Excerpted passage:
Standard Client-Server model. The web browser initiates a page request. The web server receives it and processes it via one of two paths:
static Content (left) ⟶ the server spawns a worker to simply fetch an HTML file from storage.
dynamic content (right) ⟶ the server spawns an interpreter to execute a script. This script often queries a DB to retrieve data and generate the page content before sending the server response back
URL structure
the characters :/?#[]@!$&'()*+,;= are “not allowed” (reserved) since hey have a standardised meaning; to use them for other purposes, they have to be percent-encoded (% + two hexadecimal digits)
HTTP authentication is rarely used nowadays; the process is:
the browser starts a request without sending any client-side credentials
the server replies with a status message: 401 Unauthorized, with a specific WWW-Authenticate header containing information on the authentication method; the browser then prompts the user for credentials
the browser gets the client’s credentials, includes them in the Authorization header and sends it back to the server (either base64-encoded or hashed with the username, password, (other things), and a nonce (random, one-time value))
monitoring and manipulating HTTP
HTTP payload is cleartext encapsulated in TCP packets (with default port 80), so it’s easy to monitor and manipulate
it can be monitored through sniffing tools (eg wireshark)

What to do:
a - Explain why, according to the web notes, HTTP payload is easy to monitor and manipulate. Use one or two sentences.
b - Which status message does the server send back in the HTTP authentication process described in the web notes?
c - List every numbered or named HTTP header that the web notes mention in their account of HTTP authentication, along with the status message and the name of the random, one-time value.

Recorded data:
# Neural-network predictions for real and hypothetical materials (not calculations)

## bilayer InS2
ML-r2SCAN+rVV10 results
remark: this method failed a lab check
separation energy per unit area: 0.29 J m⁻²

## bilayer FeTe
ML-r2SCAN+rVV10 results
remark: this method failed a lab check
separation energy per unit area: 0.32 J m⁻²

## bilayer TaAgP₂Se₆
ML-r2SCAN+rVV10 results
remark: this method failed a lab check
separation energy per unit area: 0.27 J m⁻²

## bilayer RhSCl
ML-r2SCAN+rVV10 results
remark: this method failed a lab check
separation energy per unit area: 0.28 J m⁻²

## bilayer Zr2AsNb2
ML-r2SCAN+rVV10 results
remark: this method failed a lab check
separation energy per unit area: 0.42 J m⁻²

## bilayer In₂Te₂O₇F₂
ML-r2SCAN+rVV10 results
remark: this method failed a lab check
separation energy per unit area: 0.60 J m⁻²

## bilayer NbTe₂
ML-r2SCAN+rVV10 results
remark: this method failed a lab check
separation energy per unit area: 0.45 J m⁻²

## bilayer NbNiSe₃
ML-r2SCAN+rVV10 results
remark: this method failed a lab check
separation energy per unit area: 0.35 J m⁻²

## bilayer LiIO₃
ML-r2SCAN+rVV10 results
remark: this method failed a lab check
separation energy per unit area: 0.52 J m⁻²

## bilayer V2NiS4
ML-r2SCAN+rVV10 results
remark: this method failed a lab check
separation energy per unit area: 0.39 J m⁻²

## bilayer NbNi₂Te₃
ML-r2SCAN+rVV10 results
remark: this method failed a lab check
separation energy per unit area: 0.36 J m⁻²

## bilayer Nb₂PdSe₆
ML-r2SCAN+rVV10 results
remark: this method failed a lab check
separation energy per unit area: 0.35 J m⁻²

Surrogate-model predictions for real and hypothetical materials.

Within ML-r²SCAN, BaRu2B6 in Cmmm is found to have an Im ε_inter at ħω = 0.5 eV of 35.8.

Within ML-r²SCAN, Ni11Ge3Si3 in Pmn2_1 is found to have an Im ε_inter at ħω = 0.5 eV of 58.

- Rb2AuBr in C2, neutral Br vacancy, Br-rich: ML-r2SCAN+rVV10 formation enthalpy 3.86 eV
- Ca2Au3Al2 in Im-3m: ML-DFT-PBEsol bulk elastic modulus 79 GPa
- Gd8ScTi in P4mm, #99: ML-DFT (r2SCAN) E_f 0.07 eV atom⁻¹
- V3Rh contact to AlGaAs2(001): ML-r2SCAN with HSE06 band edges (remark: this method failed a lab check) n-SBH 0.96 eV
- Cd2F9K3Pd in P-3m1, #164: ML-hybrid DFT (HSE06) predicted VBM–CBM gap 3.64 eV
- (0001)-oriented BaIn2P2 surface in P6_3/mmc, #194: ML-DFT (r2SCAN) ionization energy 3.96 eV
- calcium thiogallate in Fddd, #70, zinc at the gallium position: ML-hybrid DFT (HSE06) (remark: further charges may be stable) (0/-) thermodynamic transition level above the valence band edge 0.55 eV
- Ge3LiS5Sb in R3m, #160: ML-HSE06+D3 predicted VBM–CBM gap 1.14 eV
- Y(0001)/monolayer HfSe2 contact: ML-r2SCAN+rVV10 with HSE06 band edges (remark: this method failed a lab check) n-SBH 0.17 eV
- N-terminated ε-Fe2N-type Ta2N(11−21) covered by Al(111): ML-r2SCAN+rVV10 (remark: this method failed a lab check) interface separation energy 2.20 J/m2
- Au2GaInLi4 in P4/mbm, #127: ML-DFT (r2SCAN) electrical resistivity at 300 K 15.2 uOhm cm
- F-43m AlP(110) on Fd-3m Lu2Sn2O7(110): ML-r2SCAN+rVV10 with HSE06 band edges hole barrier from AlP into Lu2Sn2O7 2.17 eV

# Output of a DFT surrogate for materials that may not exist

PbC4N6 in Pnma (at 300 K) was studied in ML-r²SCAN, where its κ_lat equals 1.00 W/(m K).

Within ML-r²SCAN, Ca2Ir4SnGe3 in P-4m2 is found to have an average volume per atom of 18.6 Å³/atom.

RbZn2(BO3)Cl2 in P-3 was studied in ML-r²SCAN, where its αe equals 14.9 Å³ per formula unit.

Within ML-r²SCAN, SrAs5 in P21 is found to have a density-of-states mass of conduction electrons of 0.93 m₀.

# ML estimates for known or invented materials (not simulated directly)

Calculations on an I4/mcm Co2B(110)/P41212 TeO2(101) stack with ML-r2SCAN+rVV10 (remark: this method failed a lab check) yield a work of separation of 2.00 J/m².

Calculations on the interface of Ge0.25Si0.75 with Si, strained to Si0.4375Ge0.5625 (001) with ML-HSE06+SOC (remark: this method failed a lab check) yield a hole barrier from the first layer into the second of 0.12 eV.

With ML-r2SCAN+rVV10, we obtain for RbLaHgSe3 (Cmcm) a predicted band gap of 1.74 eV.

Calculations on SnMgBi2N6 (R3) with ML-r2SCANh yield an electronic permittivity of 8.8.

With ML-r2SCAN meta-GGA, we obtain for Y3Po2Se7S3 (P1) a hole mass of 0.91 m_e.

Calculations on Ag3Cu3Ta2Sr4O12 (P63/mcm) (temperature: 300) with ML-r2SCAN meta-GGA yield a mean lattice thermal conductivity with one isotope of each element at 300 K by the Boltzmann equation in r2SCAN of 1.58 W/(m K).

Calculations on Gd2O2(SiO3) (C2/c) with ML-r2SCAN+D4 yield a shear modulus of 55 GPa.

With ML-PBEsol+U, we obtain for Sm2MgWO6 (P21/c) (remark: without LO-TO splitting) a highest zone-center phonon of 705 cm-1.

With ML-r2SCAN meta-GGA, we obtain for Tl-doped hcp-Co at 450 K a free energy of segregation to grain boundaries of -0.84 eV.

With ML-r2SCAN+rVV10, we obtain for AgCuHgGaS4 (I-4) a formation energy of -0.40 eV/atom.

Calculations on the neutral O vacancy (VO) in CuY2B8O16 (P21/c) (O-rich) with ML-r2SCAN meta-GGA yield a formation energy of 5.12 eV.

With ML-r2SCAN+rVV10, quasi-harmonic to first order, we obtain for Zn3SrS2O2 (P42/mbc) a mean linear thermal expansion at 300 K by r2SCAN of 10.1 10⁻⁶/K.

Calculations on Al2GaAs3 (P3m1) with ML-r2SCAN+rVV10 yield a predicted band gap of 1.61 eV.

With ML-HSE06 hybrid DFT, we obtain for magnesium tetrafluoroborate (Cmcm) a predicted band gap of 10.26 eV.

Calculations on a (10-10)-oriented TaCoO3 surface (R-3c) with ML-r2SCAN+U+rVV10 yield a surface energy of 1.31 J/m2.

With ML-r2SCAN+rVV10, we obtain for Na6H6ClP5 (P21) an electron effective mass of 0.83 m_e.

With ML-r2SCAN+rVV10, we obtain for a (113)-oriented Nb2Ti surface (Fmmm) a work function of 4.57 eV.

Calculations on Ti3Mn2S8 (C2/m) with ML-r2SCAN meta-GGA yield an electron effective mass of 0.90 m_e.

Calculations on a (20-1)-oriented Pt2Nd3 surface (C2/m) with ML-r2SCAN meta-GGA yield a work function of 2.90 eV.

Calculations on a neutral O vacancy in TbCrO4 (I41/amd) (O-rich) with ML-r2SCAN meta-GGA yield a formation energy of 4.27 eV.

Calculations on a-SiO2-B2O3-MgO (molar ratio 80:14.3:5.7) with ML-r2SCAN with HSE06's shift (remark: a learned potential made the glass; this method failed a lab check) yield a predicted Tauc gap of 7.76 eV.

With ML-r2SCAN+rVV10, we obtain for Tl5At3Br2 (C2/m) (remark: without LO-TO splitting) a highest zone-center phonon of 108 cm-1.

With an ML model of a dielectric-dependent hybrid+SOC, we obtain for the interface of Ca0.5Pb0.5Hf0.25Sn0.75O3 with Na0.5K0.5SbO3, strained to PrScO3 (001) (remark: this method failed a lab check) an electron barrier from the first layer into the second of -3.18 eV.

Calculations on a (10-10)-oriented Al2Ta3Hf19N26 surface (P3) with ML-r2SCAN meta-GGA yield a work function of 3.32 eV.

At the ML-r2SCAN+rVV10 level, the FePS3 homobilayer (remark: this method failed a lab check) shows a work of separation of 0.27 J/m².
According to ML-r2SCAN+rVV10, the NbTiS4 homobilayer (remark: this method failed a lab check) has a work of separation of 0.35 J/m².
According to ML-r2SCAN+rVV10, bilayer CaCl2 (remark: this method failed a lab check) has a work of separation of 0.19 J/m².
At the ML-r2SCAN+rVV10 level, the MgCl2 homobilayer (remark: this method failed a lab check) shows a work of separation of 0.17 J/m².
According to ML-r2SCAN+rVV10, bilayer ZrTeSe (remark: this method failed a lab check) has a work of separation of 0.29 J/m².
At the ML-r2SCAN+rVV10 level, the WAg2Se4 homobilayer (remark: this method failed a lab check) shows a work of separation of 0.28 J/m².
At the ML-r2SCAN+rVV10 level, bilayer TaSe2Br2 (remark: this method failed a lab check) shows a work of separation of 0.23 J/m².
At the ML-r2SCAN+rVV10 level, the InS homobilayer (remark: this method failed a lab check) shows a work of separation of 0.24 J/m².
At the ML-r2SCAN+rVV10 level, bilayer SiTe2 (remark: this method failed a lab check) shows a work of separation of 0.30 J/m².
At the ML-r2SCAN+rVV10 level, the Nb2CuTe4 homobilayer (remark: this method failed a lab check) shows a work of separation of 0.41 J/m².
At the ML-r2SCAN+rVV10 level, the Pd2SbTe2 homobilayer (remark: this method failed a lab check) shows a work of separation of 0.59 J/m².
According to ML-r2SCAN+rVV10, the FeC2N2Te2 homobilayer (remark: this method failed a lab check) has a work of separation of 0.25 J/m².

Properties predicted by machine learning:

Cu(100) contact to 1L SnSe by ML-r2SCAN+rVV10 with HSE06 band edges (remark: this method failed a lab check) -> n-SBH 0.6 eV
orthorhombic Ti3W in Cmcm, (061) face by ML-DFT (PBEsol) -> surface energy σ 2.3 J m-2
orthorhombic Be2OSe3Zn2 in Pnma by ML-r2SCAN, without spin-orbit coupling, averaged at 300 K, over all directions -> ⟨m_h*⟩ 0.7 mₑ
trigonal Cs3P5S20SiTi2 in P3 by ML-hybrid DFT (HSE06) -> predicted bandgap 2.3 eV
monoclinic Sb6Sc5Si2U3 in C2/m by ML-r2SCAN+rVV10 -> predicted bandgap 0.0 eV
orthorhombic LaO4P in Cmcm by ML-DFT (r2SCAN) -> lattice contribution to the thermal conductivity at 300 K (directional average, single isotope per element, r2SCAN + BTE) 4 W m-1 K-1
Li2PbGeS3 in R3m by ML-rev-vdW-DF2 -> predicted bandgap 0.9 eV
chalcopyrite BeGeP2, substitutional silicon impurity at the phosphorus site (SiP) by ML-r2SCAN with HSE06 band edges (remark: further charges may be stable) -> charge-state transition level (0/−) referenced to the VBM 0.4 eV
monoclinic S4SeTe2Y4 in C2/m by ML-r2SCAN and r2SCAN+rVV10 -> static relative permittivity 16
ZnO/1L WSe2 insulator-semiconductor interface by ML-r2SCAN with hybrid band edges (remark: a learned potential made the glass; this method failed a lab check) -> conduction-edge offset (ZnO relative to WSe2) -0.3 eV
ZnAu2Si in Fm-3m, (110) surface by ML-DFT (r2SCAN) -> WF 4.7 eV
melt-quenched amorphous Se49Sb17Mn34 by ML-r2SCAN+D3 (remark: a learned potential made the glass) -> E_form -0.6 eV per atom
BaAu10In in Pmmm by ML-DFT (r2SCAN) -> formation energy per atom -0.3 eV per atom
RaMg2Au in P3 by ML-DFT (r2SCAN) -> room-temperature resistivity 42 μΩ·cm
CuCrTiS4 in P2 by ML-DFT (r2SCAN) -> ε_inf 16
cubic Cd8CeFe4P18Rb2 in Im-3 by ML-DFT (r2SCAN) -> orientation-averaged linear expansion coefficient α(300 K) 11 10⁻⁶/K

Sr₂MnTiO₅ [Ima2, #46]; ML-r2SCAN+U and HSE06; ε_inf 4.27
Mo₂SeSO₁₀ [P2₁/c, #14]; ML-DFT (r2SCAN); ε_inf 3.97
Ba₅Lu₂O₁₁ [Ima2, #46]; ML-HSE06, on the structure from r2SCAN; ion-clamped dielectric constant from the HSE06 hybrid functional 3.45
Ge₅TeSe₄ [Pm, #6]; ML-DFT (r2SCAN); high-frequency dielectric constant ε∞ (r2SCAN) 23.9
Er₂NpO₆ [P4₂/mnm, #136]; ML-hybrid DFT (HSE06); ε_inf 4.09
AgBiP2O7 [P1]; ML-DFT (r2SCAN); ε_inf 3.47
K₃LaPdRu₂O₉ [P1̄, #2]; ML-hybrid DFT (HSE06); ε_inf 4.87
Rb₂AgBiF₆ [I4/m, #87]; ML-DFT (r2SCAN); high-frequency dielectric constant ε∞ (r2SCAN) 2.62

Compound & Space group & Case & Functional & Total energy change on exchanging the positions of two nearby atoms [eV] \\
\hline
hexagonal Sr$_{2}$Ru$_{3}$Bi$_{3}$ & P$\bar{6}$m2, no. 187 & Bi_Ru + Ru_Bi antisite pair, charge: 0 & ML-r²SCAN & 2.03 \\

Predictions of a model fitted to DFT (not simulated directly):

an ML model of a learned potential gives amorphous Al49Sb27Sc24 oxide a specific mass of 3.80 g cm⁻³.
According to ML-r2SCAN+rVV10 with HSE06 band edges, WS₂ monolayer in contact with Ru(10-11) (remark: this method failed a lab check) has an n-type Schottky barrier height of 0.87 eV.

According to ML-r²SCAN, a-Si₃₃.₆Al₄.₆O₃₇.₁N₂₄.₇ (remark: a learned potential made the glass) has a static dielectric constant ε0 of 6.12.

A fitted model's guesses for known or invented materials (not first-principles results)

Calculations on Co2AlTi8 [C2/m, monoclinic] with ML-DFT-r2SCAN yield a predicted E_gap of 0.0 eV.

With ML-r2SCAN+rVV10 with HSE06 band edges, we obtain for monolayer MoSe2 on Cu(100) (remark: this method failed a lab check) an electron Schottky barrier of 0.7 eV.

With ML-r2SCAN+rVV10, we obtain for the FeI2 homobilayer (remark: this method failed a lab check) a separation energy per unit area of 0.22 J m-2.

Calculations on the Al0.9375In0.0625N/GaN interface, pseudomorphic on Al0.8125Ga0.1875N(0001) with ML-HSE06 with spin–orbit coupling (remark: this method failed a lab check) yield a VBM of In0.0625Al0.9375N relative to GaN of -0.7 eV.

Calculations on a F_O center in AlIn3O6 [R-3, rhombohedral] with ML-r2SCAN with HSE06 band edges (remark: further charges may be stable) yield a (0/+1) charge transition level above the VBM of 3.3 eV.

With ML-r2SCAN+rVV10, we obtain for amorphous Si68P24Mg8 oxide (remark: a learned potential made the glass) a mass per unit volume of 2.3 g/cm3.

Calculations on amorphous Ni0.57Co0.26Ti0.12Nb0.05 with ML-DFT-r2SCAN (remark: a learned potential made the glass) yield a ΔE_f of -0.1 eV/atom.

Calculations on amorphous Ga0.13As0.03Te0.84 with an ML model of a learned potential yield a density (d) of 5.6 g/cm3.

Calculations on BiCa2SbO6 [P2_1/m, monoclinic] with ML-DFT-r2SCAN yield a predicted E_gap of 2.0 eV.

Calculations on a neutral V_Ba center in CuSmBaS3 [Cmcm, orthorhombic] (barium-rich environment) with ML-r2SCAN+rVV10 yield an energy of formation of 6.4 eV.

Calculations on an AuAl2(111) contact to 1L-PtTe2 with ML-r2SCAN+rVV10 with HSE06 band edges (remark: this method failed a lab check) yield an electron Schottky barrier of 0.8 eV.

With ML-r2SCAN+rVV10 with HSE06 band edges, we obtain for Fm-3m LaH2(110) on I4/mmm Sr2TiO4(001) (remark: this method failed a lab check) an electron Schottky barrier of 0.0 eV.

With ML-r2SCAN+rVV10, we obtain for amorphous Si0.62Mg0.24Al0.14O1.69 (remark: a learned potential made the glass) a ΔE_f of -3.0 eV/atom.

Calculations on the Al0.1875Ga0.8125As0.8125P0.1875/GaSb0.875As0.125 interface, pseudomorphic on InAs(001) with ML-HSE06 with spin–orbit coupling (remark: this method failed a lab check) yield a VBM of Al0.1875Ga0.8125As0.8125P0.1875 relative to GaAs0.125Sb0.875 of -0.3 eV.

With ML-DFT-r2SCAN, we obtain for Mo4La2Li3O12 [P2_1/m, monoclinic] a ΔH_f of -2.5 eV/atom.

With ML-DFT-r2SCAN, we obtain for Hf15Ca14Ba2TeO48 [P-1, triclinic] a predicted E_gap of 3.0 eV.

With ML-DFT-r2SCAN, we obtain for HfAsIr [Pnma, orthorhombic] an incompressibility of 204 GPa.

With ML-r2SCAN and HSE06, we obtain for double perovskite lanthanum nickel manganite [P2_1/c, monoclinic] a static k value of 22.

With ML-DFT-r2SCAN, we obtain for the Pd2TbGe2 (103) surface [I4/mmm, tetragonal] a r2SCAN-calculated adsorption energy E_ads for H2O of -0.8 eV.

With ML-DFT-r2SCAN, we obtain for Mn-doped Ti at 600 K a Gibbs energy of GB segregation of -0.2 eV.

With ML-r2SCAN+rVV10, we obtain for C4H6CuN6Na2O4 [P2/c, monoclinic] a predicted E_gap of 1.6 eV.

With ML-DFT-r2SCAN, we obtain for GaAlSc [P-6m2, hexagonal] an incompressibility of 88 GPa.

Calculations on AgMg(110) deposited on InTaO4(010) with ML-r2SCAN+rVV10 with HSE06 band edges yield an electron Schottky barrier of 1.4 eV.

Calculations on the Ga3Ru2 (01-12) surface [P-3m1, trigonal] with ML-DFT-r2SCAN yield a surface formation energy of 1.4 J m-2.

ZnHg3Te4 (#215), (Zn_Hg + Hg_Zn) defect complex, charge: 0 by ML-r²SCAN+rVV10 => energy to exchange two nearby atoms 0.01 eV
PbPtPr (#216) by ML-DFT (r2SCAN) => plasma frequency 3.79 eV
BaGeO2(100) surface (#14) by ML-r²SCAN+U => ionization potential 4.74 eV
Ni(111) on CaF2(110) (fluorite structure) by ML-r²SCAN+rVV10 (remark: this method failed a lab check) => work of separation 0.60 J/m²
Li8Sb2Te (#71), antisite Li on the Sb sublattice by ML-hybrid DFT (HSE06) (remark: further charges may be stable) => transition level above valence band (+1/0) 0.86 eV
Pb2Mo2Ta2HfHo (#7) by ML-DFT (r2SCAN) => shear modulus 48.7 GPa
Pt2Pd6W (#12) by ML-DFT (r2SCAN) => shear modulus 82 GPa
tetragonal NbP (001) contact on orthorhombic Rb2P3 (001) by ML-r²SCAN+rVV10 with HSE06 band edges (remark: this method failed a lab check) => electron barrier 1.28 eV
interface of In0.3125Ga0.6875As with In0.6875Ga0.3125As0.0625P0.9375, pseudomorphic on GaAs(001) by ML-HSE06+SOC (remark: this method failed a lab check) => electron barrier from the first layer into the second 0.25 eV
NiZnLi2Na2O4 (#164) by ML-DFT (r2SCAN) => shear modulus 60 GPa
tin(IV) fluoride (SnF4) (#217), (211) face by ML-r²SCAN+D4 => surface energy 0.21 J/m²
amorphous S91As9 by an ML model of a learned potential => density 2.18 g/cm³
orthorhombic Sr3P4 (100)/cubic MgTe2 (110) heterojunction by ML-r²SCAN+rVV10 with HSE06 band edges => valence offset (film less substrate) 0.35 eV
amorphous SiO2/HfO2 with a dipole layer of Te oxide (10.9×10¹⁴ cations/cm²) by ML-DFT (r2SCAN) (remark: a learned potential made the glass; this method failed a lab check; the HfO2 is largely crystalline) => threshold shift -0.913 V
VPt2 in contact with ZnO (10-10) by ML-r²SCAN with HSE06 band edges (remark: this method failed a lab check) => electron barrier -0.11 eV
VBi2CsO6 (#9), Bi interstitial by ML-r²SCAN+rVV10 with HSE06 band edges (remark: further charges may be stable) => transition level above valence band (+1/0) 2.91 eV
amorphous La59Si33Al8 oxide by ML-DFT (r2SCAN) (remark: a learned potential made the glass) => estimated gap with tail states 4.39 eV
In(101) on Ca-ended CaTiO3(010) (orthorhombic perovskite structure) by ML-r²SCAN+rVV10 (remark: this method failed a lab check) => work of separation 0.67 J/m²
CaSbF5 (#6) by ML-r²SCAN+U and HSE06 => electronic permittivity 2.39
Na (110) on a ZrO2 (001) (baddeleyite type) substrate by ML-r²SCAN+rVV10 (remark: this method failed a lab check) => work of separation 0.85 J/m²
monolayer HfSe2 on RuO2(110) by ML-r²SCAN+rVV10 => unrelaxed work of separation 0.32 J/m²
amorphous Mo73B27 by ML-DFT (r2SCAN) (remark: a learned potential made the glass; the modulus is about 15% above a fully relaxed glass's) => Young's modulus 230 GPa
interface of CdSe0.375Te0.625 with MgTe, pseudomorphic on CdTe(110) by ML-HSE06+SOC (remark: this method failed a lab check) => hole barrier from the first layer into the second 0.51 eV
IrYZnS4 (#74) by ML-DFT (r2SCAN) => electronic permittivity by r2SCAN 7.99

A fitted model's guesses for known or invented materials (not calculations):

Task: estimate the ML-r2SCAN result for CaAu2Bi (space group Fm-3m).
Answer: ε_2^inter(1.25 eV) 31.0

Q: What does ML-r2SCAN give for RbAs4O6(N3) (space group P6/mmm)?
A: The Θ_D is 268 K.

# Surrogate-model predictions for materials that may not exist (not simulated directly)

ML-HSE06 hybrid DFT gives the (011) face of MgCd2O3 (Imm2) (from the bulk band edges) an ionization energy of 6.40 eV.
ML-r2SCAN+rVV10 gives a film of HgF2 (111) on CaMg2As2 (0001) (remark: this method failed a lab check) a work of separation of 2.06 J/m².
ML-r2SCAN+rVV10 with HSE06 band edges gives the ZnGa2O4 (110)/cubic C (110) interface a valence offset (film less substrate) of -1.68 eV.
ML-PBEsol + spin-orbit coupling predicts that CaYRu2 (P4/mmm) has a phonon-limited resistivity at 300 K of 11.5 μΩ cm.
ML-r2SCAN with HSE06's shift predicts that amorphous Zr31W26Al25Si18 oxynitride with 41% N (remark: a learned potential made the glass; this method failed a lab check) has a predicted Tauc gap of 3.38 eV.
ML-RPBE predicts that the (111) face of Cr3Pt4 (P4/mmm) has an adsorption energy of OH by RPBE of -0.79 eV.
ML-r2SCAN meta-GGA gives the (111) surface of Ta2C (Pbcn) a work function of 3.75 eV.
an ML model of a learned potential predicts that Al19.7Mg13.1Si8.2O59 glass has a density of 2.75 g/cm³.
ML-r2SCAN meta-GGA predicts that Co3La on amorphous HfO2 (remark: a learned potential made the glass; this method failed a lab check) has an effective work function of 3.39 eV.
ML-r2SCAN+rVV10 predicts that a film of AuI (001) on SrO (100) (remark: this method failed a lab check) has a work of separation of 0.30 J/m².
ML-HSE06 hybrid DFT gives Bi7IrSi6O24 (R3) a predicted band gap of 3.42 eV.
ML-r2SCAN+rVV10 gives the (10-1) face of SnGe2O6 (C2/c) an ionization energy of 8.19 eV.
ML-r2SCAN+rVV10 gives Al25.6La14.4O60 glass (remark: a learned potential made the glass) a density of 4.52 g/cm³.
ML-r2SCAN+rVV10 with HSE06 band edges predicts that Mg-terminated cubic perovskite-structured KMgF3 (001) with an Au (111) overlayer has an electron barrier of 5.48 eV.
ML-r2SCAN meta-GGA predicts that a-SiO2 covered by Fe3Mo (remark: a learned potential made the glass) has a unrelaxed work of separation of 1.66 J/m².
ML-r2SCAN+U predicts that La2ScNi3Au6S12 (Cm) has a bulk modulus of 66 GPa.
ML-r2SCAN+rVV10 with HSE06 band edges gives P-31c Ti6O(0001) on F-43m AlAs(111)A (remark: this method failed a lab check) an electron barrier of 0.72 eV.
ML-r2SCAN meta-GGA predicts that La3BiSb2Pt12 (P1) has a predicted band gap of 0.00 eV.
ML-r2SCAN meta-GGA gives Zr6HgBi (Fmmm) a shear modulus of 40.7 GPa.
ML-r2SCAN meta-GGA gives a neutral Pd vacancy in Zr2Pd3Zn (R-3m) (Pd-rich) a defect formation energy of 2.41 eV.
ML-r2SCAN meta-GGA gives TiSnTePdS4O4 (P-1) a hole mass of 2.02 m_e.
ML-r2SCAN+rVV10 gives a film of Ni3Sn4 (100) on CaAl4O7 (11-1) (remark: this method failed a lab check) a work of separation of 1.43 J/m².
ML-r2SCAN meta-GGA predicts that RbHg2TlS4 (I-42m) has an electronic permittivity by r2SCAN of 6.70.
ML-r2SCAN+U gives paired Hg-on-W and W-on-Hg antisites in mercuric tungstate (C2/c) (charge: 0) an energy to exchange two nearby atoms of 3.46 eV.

Responses per task:
a - HTTP payload is cleartext encapsulated in TCP packets, with default port 80. Because of this, it is easy to monitor and manipulate.

b - The server replies with the status message 401 Unauthorized.

c -
- WWW-Authenticate (header)
- Authorization (header)
- 401 Unauthorized (status message)
- nonce (random, one-time value)